I also checked the memory type on the 512 4KiB entries when the guest requests a page split and all of them are WB. This is how I'm splitting a large page:
Code: Select all
static bool ept_smash_large_page(ept_t* ept, ept_pde_2mb* pde_2mb)
{
if (!pde_2mb->large_page)
{
return false;
}
// allocate 512 4KiB entries: 512 * 8 = 0x1000 bytes
ept_pte* pt = (ept_pte*)mm_alloc(0x1000);
if (!pt)
{
return false;
}
// get the pfn of the newly allocated page table
uint64_t pt_pfn = mm_find_pa(pt) >> 12;
if (!pt_pfn)
{
mm_free(pt);
return false;
}
for (size_t i = 0; i < 512; i++)
{
// take over all the settings from the 2 MiB page for all the 4 KiB pages
ept_pte* pte = &pt[i];
pte->flags = 0;
pte->read_access = pde_2mb->read_access;
pte->write_access = pde_2mb->write_access;
pte->execute_access = pde_2mb->execute_access;
pte->memory_type = pde_2mb->memory_type;
pte->ignore_pat = pde_2mb->ignore_pat;
pte->accessed = pde_2mb->accessed;
pte->dirty = pde_2mb->dirty;
pte->user_mode_execute = pde_2mb->user_mode_execute;
pte->verify_guest_paging = pde_2mb->verify_guest_paging;
pte->paging_write_access = pde_2mb->paging_write_access;
pte->supervisor_shadow_stack = pde_2mb->supervisor_shadow_stack;
pte->suppress_ve = pde_2mb->suppress_ve;
// offset into the 2 MiB page
pte->page_frame_number = (pde_2mb->page_frame_number << 9) + i;
}
// save the large page info, in order to recover when removing the 4th level
ept_save_large_page(pde_2mb);
// reset the pde and insert the 4th level
ept_pde* pde = (ept_pde*)pde_2mb;
pde->flags = 0;
pde->read_access = 1;
pde->write_access = 1;
pde->execute_access = 1;
pde->user_mode_execute = 1;
pde->page_frame_number = pt_pfn;
return true;
}
And this is how I'm setting up the initial EPT paging structure for each core (currently identity mapping for simplicity):
Code: Select all
static void ept_setup_identity_map(ept_t* ept)
{
ept_pml4e* pml4e = &ept->pml4;
pml4e->flags = 0;
pml4e->read_access = 1;
pml4e->write_access = 1;
pml4e->execute_access = 1;
pml4e->accessed = 0;
pml4e->user_mode_execute = 1;
pml4e->page_frame_number = mm_find_pa(&ept->pdpt) >> 12;
for (size_t i = 0; i < 512; i++)
{
ept_pdpte* pdpte = &ept->pdpt[i];
pdpte->flags = 0;
pdpte->read_access = 1;
pdpte->write_access = 1;
pdpte->execute_access = 1;
pdpte->accessed = 0;
pdpte->user_mode_execute = 1;
pdpte->page_frame_number = mm_find_pa(&ept->pd[i]) >> 12;
for (size_t j = 0; j < 512; j++)
{
ept_pde_2mb* pde = &ept->pd[i][j];
pde->flags = 0;
pde->read_access = 1;
pde->write_access = 1;
pde->execute_access = 1;
pde->ignore_pat = 0;
pde->large_page = 1;
pde->accessed = 0;
pde->dirty = 0;
pde->user_mode_execute = 1;
pde->suppress_ve = 0;
pde->page_frame_number = (i << 9) + j;
pde->memory_type = mtrr_find_memory_type(pde->page_frame_number << 21, 0x1000ull << 9);
}
}
}
feryno wrote: ↑Sat Sep 07, 2024 8:06 am
Almost all hypervisors use globally shared EPT where all cores/threads update the EPT entries concurrently, it may happen that few cores may attempt to change the same EPT entry at the same time but once they set accessed and dirty bits there is nothing to change anymore.

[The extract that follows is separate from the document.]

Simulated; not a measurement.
{"formula": "Ta7Fe6B8", "space_group": "P6/m", "property": "electric field gradients and quadrupole couplings", "method": {"name": "r²SCAN", "program": "dft", "known_error": "In our tests on 74 crystals, none a known magnet or with a U, 83 quadrupole couplings lay typically 10% from the measured ones, but small ones can be far off, and in four salts with nearly degenerate d orbitals Fe's Mössbauer splittings were mostly 1.6 to 3 times too large."}, "notes": ["The gradients are for atoms at rest. Vzz is the tensor's principal value of largest size. A coupling is the size of eQVzz/h, for the isotope's tabulated quadrupole moment Q (Stone, IAEA, INDC(NDS)-0833, 2021). A site's number counts its element's sites in the structure's order.", "Spin–orbit coupling is left out, which can move the gradients at and beside Ta. In our tests it moved some heavy elements' by next to nothing, and Bi's in Bi₂Se₃ by over half.", "The remaining notes are on the crystal's structure and ground state.", "r²SCAN puts the magnetic metals Cr, Fe and Co too low in energy beside many of their compounds, so one that has been made can seem unstable, most of all where that element is among its competing phases.", "r²SCAN can give a metal moments that are too large, or that the real one lacks, and can choose the wrong order."], "caution": "Some of these results are doubtful; see the notes after them.", "values": {"sites": {"Ta1": {"Vzz_1e21_V_per_m2": 2.44, "asymmetry": 0.8, "isotope": "181Ta", "quadrupole_coupling_size_MHz": 187, "highest_NQR_line_MHz": 37.4}, "Ta2": {"Vzz_1e21_V_per_m2": 7.12, "asymmetry": 0.34, "isotope": "181Ta", "quadrupole_coupling_size_MHz": 546, "highest_NQR_line_MHz": 116}, "Fe": {"Vzz_1e21_V_per_m2": -1.97, "asymmetry": 0.72}, "B1": {"Vzz_1e21_V_per_m2": 0.05, "asymmetry": 0.54, "Vzz_axis": "at right angles to c", "isotope": "11B", "quadrupole_coupling_size_MHz": 0.046, "highest_NQR_line_MHz": 0.024}, "B2": {"Vzz_1e21_V_per_m2": -0.17, "asymmetry": 0.5, "Vzz_axis": "along c", "isotope": "11B", "quadrupole_coupling_size_MHz": 0.165, "highest_NQR_line_MHz": 0.086}}}, "structure": {"cell": {"a": 9.048, "c": 3.18}, "sites": [["Ta", "1a", 0, 0, 0], ["Ta", "6j", 0.0842, 0.3772, 0], ["Fe", "6k", 0.161, 0.6453, 0.5], ["B", "2c", "1/3", "2/3", 0], ["B", "6k", 0.0716, 0.8422, 0.5]], "relaxed_in": "r²SCAN", "starting_structure": "a guess, made by putting other elements into another crystal's structure, and relaxing or resizing it with learned potentials"}, "ground_state": {"method": "r²SCAN", "program": "dft", "energy_above_hull_meV_per_atom": 44, "magnetic_order": "antiferromagnetic"}, "notes_on_the_results": {"notes": ["By Löwdin's projections, B1's p orbital along the axis of Vzz holds 0.98 electrons, and the two across it 0.97 each on average; B2's p orbital along the axis of Vzz holds 0.94 electrons, and the two across it 0.89 each on average. These counts move charge from anions to cations, so they compare only between sites with like neighbours, and to about 0.03 electron. In our tests an imbalance of under 0.2 electron followed the gradient poorly.", "At Ta1, Ta2 and Fe, a coarser mesh of k-points may change the gradient by up to a quarter, or by 0.04 × 10²¹ V/m² where it is small.", "The gradients are those of the magnetic state, whose order, uneven filling of the orbitals or slight distortion can give a site a gradient or an asymmetry that the structure's symmetry forbids. Where it makes a site's atoms differ, the largest is given. Vzz runs from −0.168 to −0.152 at B2, from +6.86 to +7.12 at Ta2 and from −1.97 to +1.11 at Fe. An NQR line leaves out the hyperfine field of that order, which would split it.", "Where the asymmetry is near 1, Vzz's sign and axis say little.", "The remaining notes are on the crystal's structure and ground state.", "A non-collinear magnetic order, of which none was calculated, is likely to be lower.", "In its magnetic order, a distortion shifts atoms by up to 0.01 Å, which is averaged out in the structure that is given."]}, "run_times": {"this_property": ["r²SCAN single point with electric field gradients, 2 runs (21 atoms, spin-polarised): 3.1 min (384 k-points) and 5.5 min (816 k-points) on 16 vCPUs (AMD EPYC).", "r²SCAN single point (21 atoms, 384 k-points, spin-polarised): 4.1 min on 16 vCPUs (AMD EPYC).", "Together these used 3.4 vCPU-hours."]}}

I have an EPT paging structure for each core to provide support for memory analysis. A user can for example monitor accesses to specified memory regions for each core.
feryno wrote: ↑Sat Sep 07, 2024 8:06 am
Your observation is very interesting and strange. If there is nothing wrong in your EPT then it could also be a bug in CPU.
It's actually very hard to tell since the implementation works perfect without having E-cores enabled. The only thing different is that the L2 cache is being shared across 4 E-Cores.
Edit: 2 hours after writing this I fell back to what you said that hypervisors typically have one EPT paging structure and then gave this a shot, implemented and tested it and it actually works. No performance drops whatsoever with a global EPT paging structure. I guess having one for each core is just not really cache-friendly when having a shared cache across cores.
However some features won't work using this. I guess implementing a technique where the user can choose to use a global structure or a per-core structure fixes this too.